Charles C.W. Cooke explains for National Review Online readers why fans of the American constitutional system should worry about a Congress that turns over much of its duty to the executive branch.

In Common Sense, [Thomas] Paine sets the king and the law as being diametrically opposed. But what if, instead of holding him back, the law is happy to give the king carte blanche? And what if a Congress that we instinctively believe to be jealous of its territory is in fact content to cede it to the executive branch, thereby producing not traditional laws but enabling acts?

It is a small jump from regarding the Constitution as “living” — as swathes of the will-to-power Left unashamedly do — to regarding legislation as “living,” too. This is a jump that many appear to have made.

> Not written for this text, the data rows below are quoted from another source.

Relaxed structures from a DFT study of one Co atom on free-standing monolayer 1H-WSe2 with one Se vacancy in the upper face

They can include metastable forms and reference structures, such as a clean host or a free molecule. Learned potentials proposed many of the starting structures, and made any amorphous part.

A slab (CoSe53W27, net moment 3 μB), relaxed in r2SCAN+rVV10:
81
Lattice="14.8463 8.5715 0 -14.8463 8.5715 0 0 0 17" pbc="T T F"
Se -0.026 0.023 6.766
Se -1.684 2.876 6.834
Se 1.633 2.876 6.833
Se -11.543 8.58 6.814
Se 11.492 8.58 6.815
Se -1.671 14.297 6.845
Se 1.62 14.296 6.845
Se -4.978 2.872 6.885
Se 4.926 2.872 6.885
Se -6.617 5.728 6.894
Se -3.324 5.727 6.895
Se -0.026 5.727 6.894
Se 3.272 5.727 6.895
Se 6.565 5.728 6.894
Se 9.86 5.72 6.88
Se -8.264 8.585 6.888
Se -4.967 8.585 6.906
Se -1.673 8.586 6.905
Se 1.622 8.586 6.905
Se 4.916 8.584 6.906
Se 8.212 8.585 6.888
Se -6.622 11.438 6.894
Se -3.318 11.442 6.898
Se -0.026 11.445 6.899
Se 3.267 11.441 6.898
Se 6.571 11.438 6.894
Se 4.935 14.291 6.88
W -13.219 9.5 8.448
W 13.168 9.5 8.448
W -3.315 3.807 8.544
W -0.026 3.784 8.521
W 3.264 3.807 8.544
W -11.582 6.696 8.513
W 11.531 6.696 8.513
W -9.935 9.53 8.538
W 9.883 9.53 8.538
W -0.025 15.327 8.474
W 6.573 3.821 8.557
W -8.272 6.681 8.553
W -4.969 6.674 8.566
W -1.675 6.672 8.564
W 1.624 6.672 8.564
W 4.918 6.674 8.566
W 8.221 6.681 8.553
W -6.625 9.537 8.564
W -3.319 9.542 8.571
W -0.026 9.54 8.57
W 3.268 9.542 8.57
W 6.573 9.537 8.564
W -4.971 12.395 8.556
W -1.67 12.418 8.551
W 1.618 12.418 8.551
W 4.92 12.395 8.556
W 8.221 12.393 8.557
Co -0.024 0.038 10.124
Se -1.644 2.787 10.179
Se 1.593 2.786 10.178
Se 4.914 2.86 10.21
Se -9.943 5.742 10.202
Se -6.628 5.725 10.225
Se -3.317 5.703 10.225
Se -0.026 5.686 10.209
Se 3.265 5.703 10.225
Se 6.576 5.725 10.225
Se 9.892 5.742 10.202
Se -11.63 8.577 10.184
Se -8.29 8.585 10.218
Se -4.973 8.584 10.231
Se -1.672 8.579 10.234
Se 1.621 8.579 10.234
Se 4.922 8.583 10.231
Se 8.239 8.585 10.218
Se 11.579 8.577 10.184
Se -6.622 11.445 10.226
Se 6.571 11.445 10.226
Se 9.881 11.431 10.21
Se -3.314 11.463 10.226
Se -0.026 11.465 10.222
Se 3.262 11.462 10.226
Se -1.645 14.384 10.182
Se 1.594 14.383 10.182

A slab (CoSe53W27, net moment 3 μB), relaxed in r2SCAN+rVV10:
81
Lattice="14.8463 8.5715 0 -14.8463 8.5715 0 0 0 17" pbc="T T F"
Se 0.008 0.018 6.766
Se -1.655 2.878 6.844
Se 1.661 2.908 6.815
Se -11.538 8.599 6.834
Se 11.546 8.599 6.844
Se -1.668 14.285 6.815
Se 1.65 14.298 6.834
Se -4.948 2.878 6.898
Se 4.952 2.882 6.886
Se -9.899 5.737 6.895
Se -6.599 5.735 6.905
Se -3.304 5.731 6.898
Se 3.304 5.745 6.889
Se 6.596 5.741 6.895
Se 9.884 5.731 6.88
Se -0.001 5.751 6.879
Se -8.25 8.593 6.895
Se -4.953 8.588 6.906
Se -1.654 8.594 6.894
Se 1.653 8.601 6.894
Se 4.951 8.6 6.906
Se 8.25 8.6 6.898
Se -6.602 11.445 6.894
Se -3.304 11.442 6.889
Se 0 11.448 6.885
Se 3.299 11.453 6.895
Se 6.599 11.453 6.905
W 1.619 0.996 8.448
W -0.034 15.277 8.448
W -1.586 0.938 8.473
W 0.009 3.816 8.512
W 3.287 3.826 8.538
W -11.581 6.709 8.522
W 11.565 6.689 8.513
W -9.916 9.546 8.544
W -1.651 12.417 8.538
W 1.64 12.42 8.544
W -6.596 3.83 8.57
W -3.282 3.815 8.551
W 6.597 3.834 8.558
W -8.255 6.693 8.564
W -4.948 6.682 8.571
W -1.651 6.686 8.556
W 1.65 6.69 8.553
W 4.948 6.689 8.564
W 8.25 6.692 8.557
W -6.607 9.545 8.567
W -3.3 9.547 8.564
W -0.003 9.547 8.557
W 6.604 9.549 8.571
W 9.92 9.54 8.551
W 3.296 9.554 8.567
W -4.949 12.402 8.553
W 4.941 12.408 8.564
Co 0.019 0.011 10.124
Se -1.592 2.812 10.181
Se 1.614 2.834 10.184
Se -4.93 2.869 10.222
Se 4.934 2.877 10.211
Se -6.605 5.737 10.234
Se -3.287 5.717 10.225
Se 0.002 5.712 10.202
Se 3.291 5.723 10.218
Se 6.602 5.737 10.226
Se 9.92 5.747 10.203
Se -9.934 5.758 10.21
Se -11.636 8.609 10.179
Se -8.274 8.599 10.226
Se -4.951 8.594 10.231
Se -1.648 8.59 10.226
Se 1.645 8.592 10.225
Se 4.948 8.596 10.231
Se 8.271 8.594 10.226
Se 11.635 8.578 10.181
Se -6.599 11.456 10.226
Se -3.291 11.465 10.218
Se -0.005 11.465 10.21
Se 3.281 11.471 10.226
Se 6.595 11.457 10.234
Se -1.628 14.362 10.184
Se 1.592 14.378 10.179

A slab (CoSe53W27, net moment 1 μB), relaxed in r2SCAN+rVV10:
81
Lattice="14.8463 8.5715 0 -14.8463 8.5715 0 0 0 17" pbc="T T F"
Co 0.056 2.033 6.02
Se 14.804 8.576 7.383
Se 1.642 2.793 7.636
Se -1.664 2.878 7.551
Se -6.604 5.724 7.637
Se -3.313 5.737 7.63
Se 0.002 5.72 7.623
Se 3.299 5.713 7.637
Se -11.571 8.585 7.589
Se -8.262 8.581 7.644
Se -1.656 8.576 7.649
Se 8.242 8.568 7.631
Se 11.525 8.574 7.555
Se -9.891 11.427 7.639
Se -3.298 11.432 7.641
Se -0.004 11.417 7.633
Se 3.295 11.415 7.634
Se 6.592 11.421 7.636
Se 9.873 11.435 7.611
Se -4.949 14.279 7.622
Se -1.619 14.283 7.598
Se 1.648 14.255 7.559
Se 4.958 14.276 7.61
Se 6.597 5.711 7.65
Se -4.957 8.584 7.654
Se 1.649 8.567 7.65
Se 4.946 8.564 7.651
Se -6.6 11.429 7.652
W -1.591 0.941 9.141
W 11.575 6.691 9.243
W -13.33 9.361 9.213
W 3.276 15.234 9.239
W 0.087 15.354 9.168
W -6.604 3.811 9.294
W -3.311 3.805 9.265
W -0.024 3.792 9.264
W 3.302 3.799 9.288
W -8.264 6.668 9.297
W -4.955 6.671 9.308
W -1.649 6.657 9.299
W 1.645 6.65 9.306
W 4.941 6.658 9.315
W 8.261 6.668 9.3
W -9.939 9.522 9.294
W -6.613 9.526 9.318
W -3.302 9.535 9.317
W -0.001 9.524 9.311
W 3.297 9.523 9.313
W 6.603 9.52 9.307
W 9.916 9.531 9.268
W -8.253 12.376 9.314
W -4.941 12.39 9.307
W -1.635 12.395 9.287
W 1.641 12.393 9.282
W 4.941 12.382 9.293
Se 1.587 2.726 10.885
Se -1.627 2.768 10.896
Se -4.937 2.852 10.945
Se 9.946 5.743 10.946
Se -11.671 8.538 10.925
Se 11.664 8.593 10.882
Se 4.912 14.298 10.942
Se -1.553 14.402 10.877
Se 1.608 14.37 10.913
Se 4.922 2.845 10.969
Se -6.612 5.714 10.965
Se -3.298 5.687 10.957
Se -0.006 5.671 10.956
Se 3.285 5.682 10.975
Se 6.608 5.716 10.973
Se -8.29 8.57 10.967
Se -4.955 8.574 10.98
Se -1.651 8.564 10.973
Se 1.646 8.561 10.975
Se 4.951 8.569 10.977
Se 8.283 8.577 10.958
Se -6.595 11.436 10.979
Se 0.001 11.45 10.963
Se 3.284 11.449 10.963
Se 6.594 11.433 10.963
Se -3.28 11.46 10.973

A slab (CoSe53W27, net moment 3 μB), relaxed in r2SCAN+rVV10:
81
Lattice="14.8463 8.5715 0 -14.8463 8.5715 0 0 0 17" pbc="T T F"
Co 13.143 9.552 6.24
Se -14.7 8.489 7.061
Se 1.695 2.881 7.297
Se -1.643 2.987 7.262
Se 11.434 8.499 7.261
Se -1.646 14.235 7.299
Se -4.967 2.867 7.375
Se -9.903 5.716 7.398
Se -6.607 5.72 7.425
Se -3.316 5.731 7.404
Se 3.313 5.731 7.408
Se 6.592 5.716 7.417
Se 0.019 5.762 7.372
Se -11.534 8.599 7.352
Se -8.249 8.571 7.417
Se -4.958 8.568 7.432
Se -1.654 8.575 7.418
Se 1.658 8.586 7.423
Se 4.945 8.58 7.432
Se 8.223 8.577 7.403
Se -9.88 11.434 7.399
Se -6.607 11.412 7.422
Se -3.306 11.408 7.409
Se 0.003 11.411 7.401
Se 3.297 11.43 7.418
Se 6.587 11.433 7.425
Se -4.982 14.244 7.371
Se 1.629 14.262 7.356
W 1.522 0.975 8.901
W 13.38 9.41 8.867
W -0.087 15.343 8.905
W -3.305 3.782 9.027
W 0.048 3.801 8.975
W 3.294 3.797 9.043
W -11.589 6.691 9.015
W 9.917 9.54 9.028
W -1.642 12.392 9.044
W -3.272 15.201 8.974
W -6.593 3.805 9.075
W 6.596 3.81 9.082
W -8.269 6.67 9.082
W -4.95 6.661 9.091
W -1.645 6.653 9.063
W 1.653 6.669 9.072
W 4.95 6.67 9.089
W 8.261 6.668 9.062
W -9.916 9.534 9.058
W -6.611 9.516 9.096
W -3.301 9.52 9.09
W -0.002 9.525 9.084
W 3.298 9.538 9.097
W 6.601 9.527 9.091
W -4.95 12.375 9.071
W 1.63 12.391 9.06
W 4.935 12.397 9.083
Se -1.558 2.706 10.579
Se -11.702 8.606 10.638
Se 11.72 8.564 10.582
Se 1.541 14.404 10.638
Se -4.914 2.837 10.72
Se 1.592 2.775 10.659
Se 4.926 2.853 10.733
Se -9.96 5.75 10.724
Se -6.611 5.708 10.747
Se -3.278 5.665 10.726
Se 0.004 5.662 10.703
Se 3.289 5.689 10.735
Se 6.615 5.721 10.743
Se -8.29 8.573 10.749
Se -1.648 8.553 10.744
Se 8.299 8.576 10.725
Se -3.283 11.45 10.735
Se 6.597 11.441 10.747
Se -0.009 11.451 10.735
Se -4.904 14.307 10.703
Se -1.611 14.378 10.66
Se -4.951 8.565 10.76
Se 1.646 8.567 10.751
Se 4.952 8.576 10.76
Se -6.598 11.433 10.75
Se 3.276 11.464 10.75

A slab (CoSe53W27, net moment 1 μB), relaxed in r2SCAN+rVV10:
81
Lattice="14.8463 8.5715 0 -14.8463 8.5715 0 0 0 17" pbc="T T F"
Co -0.064 2.032 6.019
Se -14.808 8.578 7.388
Se -1.646 2.793 7.636
Se 1.661 2.877 7.552
Se -3.303 5.713 7.638
Se -0.005 5.719 7.624
Se 3.309 5.736 7.632
Se 6.6 5.723 7.639
Se -11.529 8.574 7.557
Se -8.245 8.568 7.633
Se 8.259 8.58 7.646
Se 11.567 8.584 7.591
Se -9.877 11.434 7.614
Se -6.595 11.42 7.638
Se -3.298 11.416 7.636
Se 0.001 11.417 7.634
Se 3.294 11.432 7.643
Se 9.887 11.427 7.64
Se -4.962 14.275 7.612
Se -1.651 14.256 7.562
Se 1.615 14.283 7.6
Se 4.945 14.279 7.624
Se -6.6 5.71 7.651
Se -4.949 8.564 7.652
Se -1.652 8.567 7.651
Se 1.652 8.576 7.65
Se 4.953 8.584 7.655
Se 6.596 11.428 7.653
W 1.59 0.94 9.145
W -11.579 6.691 9.245
W 13.322 9.362 9.216
W -3.281 15.234 9.242
W -0.092 15.355 9.172
W -3.305 3.799 9.289
W 0.02 3.792 9.265
W 3.307 3.804 9.267
W 6.601 3.81 9.296
W -1.649 6.65 9.306
W -8.264 6.667 9.301
W -4.944 6.657 9.316
W 1.646 6.657 9.3
W 4.951 6.67 9.309
W 8.26 6.667 9.299
W -9.919 9.53 9.27
W -6.606 9.519 9.309
W -3.301 9.523 9.315
W -0.003 9.524 9.312
W 3.298 9.534 9.318
W 6.609 9.526 9.319
W 9.935 9.521 9.295
W -4.944 12.382 9.295
W -1.645 12.394 9.284
W 1.632 12.395 9.289
W 4.937 12.389 9.308
W 8.249 12.375 9.315
Se -1.591 2.727 10.886
Se 1.623 2.768 10.898
Se 4.933 2.852 10.947
Se -9.949 5.743 10.948
Se 11.666 8.538 10.928
Se -11.666 8.593 10.885
Se -4.916 14.297 10.944
Se -1.612 14.37 10.916
Se 1.549 14.402 10.879
Se -4.926 2.845 10.97
Se -6.611 5.715 10.975
Se -3.288 5.682 10.976
Se 0.003 5.671 10.956
Se 3.294 5.687 10.959
Se 6.607 5.714 10.967
Se -8.286 8.576 10.96
Se -4.954 8.568 10.978
Se -1.65 8.561 10.976
Se 1.647 8.563 10.975
Se 4.951 8.574 10.981
Se 8.285 8.57 10.969
Se -6.597 11.432 10.965
Se -3.288 11.448 10.965
Se -0.005 11.449 10.965
Se 6.592 11.436 10.98
Se 3.277 11.459 10.975

A slab (CoSe53W27, net moment 3 μB), relaxed in r2SCAN+rVV10:
81
Lattice="14.8463 8.5715 0 -14.8463 8.5715 0 0 0 17" pbc="T T F"
Se -1.663 2.885 6.814
Se 1.653 2.856 6.843
Se -11.547 8.575 6.842
Se 11.535 8.575 6.832
Se 14.837 8.566 6.764
Se -1.653 14.274 6.832
Se 1.667 14.261 6.813
Se -4.954 2.859 6.886
Se 4.945 2.856 6.899
Se -9.885 5.707 6.88
Se -6.597 5.718 6.896
Se -3.307 5.723 6.89
Se -0.001 5.729 6.88
Se 3.302 5.71 6.898
Se 6.597 5.712 6.906
Se 9.895 5.714 6.895
Se -8.252 8.577 6.898
Se -4.954 8.577 6.908
Se -1.655 8.578 6.896
Se 1.652 8.571 6.896
Se 4.951 8.565 6.908
Se 8.247 8.57 6.896
Se -6.602 11.429 6.906
Se -3.302 11.429 6.896
Se -0.002 11.424 6.886
Se 3.303 11.419 6.89
Se 6.601 11.422 6.896
W -1.621 0.973 8.447
W 0.032 15.253 8.446
W 1.585 0.915 8.471
W -3.288 3.803 8.538
W -0.011 3.793 8.512
W 11.578 6.685 8.52
W 9.914 9.522 8.544
W -1.643 12.396 8.544
W 1.649 12.394 8.538
W 3.279 15.237 8.512
W -6.599 3.811 8.559
W 3.28 3.793 8.551
W 6.594 3.807 8.571
W -8.252 6.669 8.558
W -4.95 6.666 8.566
W -1.653 6.667 8.554
W 1.649 6.663 8.557
W 4.946 6.659 8.572
W 8.252 6.67 8.565
W -9.923 9.516 8.551
W -6.607 9.526 8.572
W -3.298 9.531 8.568
W 0 9.523 8.559
W 3.297 9.524 8.566
W 6.605 9.522 8.568
W -4.944 12.384 8.565
W 4.948 12.379 8.554
Co -0.02 17.127 10.121
Se -1.615 2.81 10.183
Se 1.59 2.789 10.179
Se 4.927 2.845 10.222
Se -4.936 2.854 10.211
Se -6.604 5.714 10.228
Se -3.292 5.699 10.219
Se -0.004 5.689 10.202
Se 3.285 5.693 10.226
Se 6.603 5.714 10.236
Se 9.932 5.735 10.21
Se -11.637 8.554 10.18
Se -8.274 8.571 10.227
Se -4.95 8.573 10.233
Se -1.647 8.569 10.227
Se 1.646 8.567 10.227
Se 4.949 8.571 10.233
Se 8.272 8.576 10.227
Se 11.634 8.586 10.177
Se -6.597 11.434 10.236
Se -3.284 11.448 10.227
Se 0.003 11.442 10.21
Se 3.289 11.443 10.219
Se 6.597 11.433 10.227
Se 1.625 14.34 10.183
Se 4.924 14.296 10.203
Se -1.594 14.354 10.177

A slab (CoSe53W27, net moment 3 μB), relaxed in r2SCAN+rVV10:
81
Lattice="14.8463 8.5715 0 -14.8463 8.5715 0 0 0 17" pbc="T T F"
Se -0.101 0.057 6.617
Se -11.396 8.94 6.671
Se 1.42 13.974 6.684
Se 1.641 3.03 6.831
Se -1.797 14.207 6.834
Se -1.691 2.873 6.93
Se 11.513 8.598 6.931
Se 5.06 14.216 6.912
Se -4.956 2.86 7.011
Se 4.991 2.948 6.994
Se -6.562 5.706 7.032
Se -3.301 5.718 7.029
Se 6.596 5.738 7.043
Se 9.842 5.7 7.001
Se -0.017 5.771 7.002
Se 3.309 5.765 7.022
Se -8.192 8.57 6.988
Se -4.941 8.564 7.047
Se -1.671 8.562 7.044
Se 1.647 8.573 7.041
Se 4.959 8.567 7.049
Se 8.244 8.57 7.03
Se -0.054 11.348 6.998
Se -6.601 11.429 7.039
Se -3.336 11.394 7.022
Se 3.328 11.377 6.993
Se 6.623 11.398 7.033
Co -12.959 7.49 7.24
W 1.547 1.093 8.338
W -0.169 15.26 8.344
W -1.545 0.892 8.484
W 3.418 15.155 8.503
W -0.01 3.806 8.591
W 3.268 3.822 8.634
W 11.547 6.675 8.591
W -9.863 9.563 8.595
W 1.635 12.33 8.603
W -1.674 12.401 8.636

One of the more insidious developments of this presidential era has been the replacement of prescriptive, detailed, and fixed domestic law with bloated and open-ended legislation that is punctuated ad nauseam with instances of “the secretary shall.” As my colleague Andrew Stiles has noticed, the Senate’s desired immigration bill fits this new model of “living law” perfectly. …

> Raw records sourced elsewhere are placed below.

Zr -6.236 -5.064 -2.472
Zr -1.176 -5.056 -2.455
O -2.2 -16.996 -1.901
O -7.196 -11.993 -1.922
O -2.146 -11.982 -1.931
O 2.888 -11.983 -1.929
O -7.205 -6.884 -1.94
O -2.136 -6.913 -1.928
O 2.907 -6.927 -1.936
O -2.246 -1.824 -1.897
O -10.131 -8.743 -1.61
O -4.853 -13.969 -1.415
O 0.178 -13.942 -1.404
O -9.994 -11.493 -1.37
O -4.728 -8.861 -1.419
O 0.196 -8.879 -1.4
O 5.231 -8.879 -1.409
O -4.871 -3.795 -1.409
O 0.209 -3.834 -1.39
O -4.859 -16.499 -1.196
O 0.21 -16.468 -1.198
O -4.823 -11.414 -1.222
O 0.206 -11.411 -1.204
O 5.214 -11.411 -1.202
O 0.205 -6.352 -1.196
O -4.844 -6.319 -1.209
O -7.026 -9.364 -0.757
O -2.2 -14.467 -0.694
O 2.849 -14.473 -0.714
O -2.159 -9.435 -0.688
O 2.857 -9.418 -0.7
O 7.878 -9.426 -0.681
O 2.889 -4.398 -0.694
O -2.193 -4.341 -0.703
Hf -1.141 -17.82 -0.166
Hf -6.217 -12.71 -0.188
Hf -1.171 -12.674 -0.175
Hf 3.875 -12.689 -0.171
Hf -6.216 -7.612 -0.185
Hf -1.165 -7.615 -0.168
Hf 3.888 -7.617 -0.175
Hf -1.138 -2.499 -0.171

A periodic cell (GaHf31O128Zr32, charge -2, atomic moments summing to 0.8 μB), relaxed in r2SCAN:
192
Lattice="10.1016 -10.1551 -0.0009 -10.1016 -10.1551 0.0009 -10.097 0 -10.5312" pbc="T T T"
Hf -13.955 -15.248 -10.362
Hf -8.929 -15.21 -10.359
Ga -18.783 -10.31 -10.361
Hf -3.872 -10.161 -10.355
Hf -13.978 -10.14 -10.37
Hf -8.921 -10.139 -10.366
Hf -13.969 -5.07 -10.365
Hf -8.918 -5.065 -10.358
O -7.881 -17.005 -9.831
O -2.854 -11.965 -9.839
O -12.939 -11.936 -9.828
O -7.898 -11.942 -9.837
O -12.943 -6.869 -9.838
O -7.9 -6.885 -9.842
O -2.839 -6.882 -9.828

… This should come as no great surprise to anyone. Obamacare, which makes the Senate’s immigration bill look like an exercise in legislative restraint, contains over 2,500 references to the secretary’s discretion, 700 cases in which the secretary “shall,” 200 instances in which the secretary “may,” and 139 cases in which the secretary “determines.” Its twin, Dodd-Frank, which effectively allows an unelected Consumer Financial Protection Bureau to police the personal-finance sector, is little different, aggregating the power of the three branches into one, stripping Congress of its traditional capacity to set an agency’s budget and severely limiting the courts’ opportunity to review the CFPB’s legal interpretations. This is law, Jim — but not as we know it.

To ask for a concise explanation of what these new sorts of laws do would be futile, because the only meaningful answer is that they give the president the scope to run certain parts of the economy the way he wants. And what he wants is what Woodrow Wilson wanted in The Study of Administration: a means by which to “open for the public a bureau of skilled, economical administration” that is filled with the “hundreds who are wise” and that thwarts the “selfish, ignorant, timid, stubborn, or foolish.” Government of the expert, by the powerful, and for the unworthy, in other words.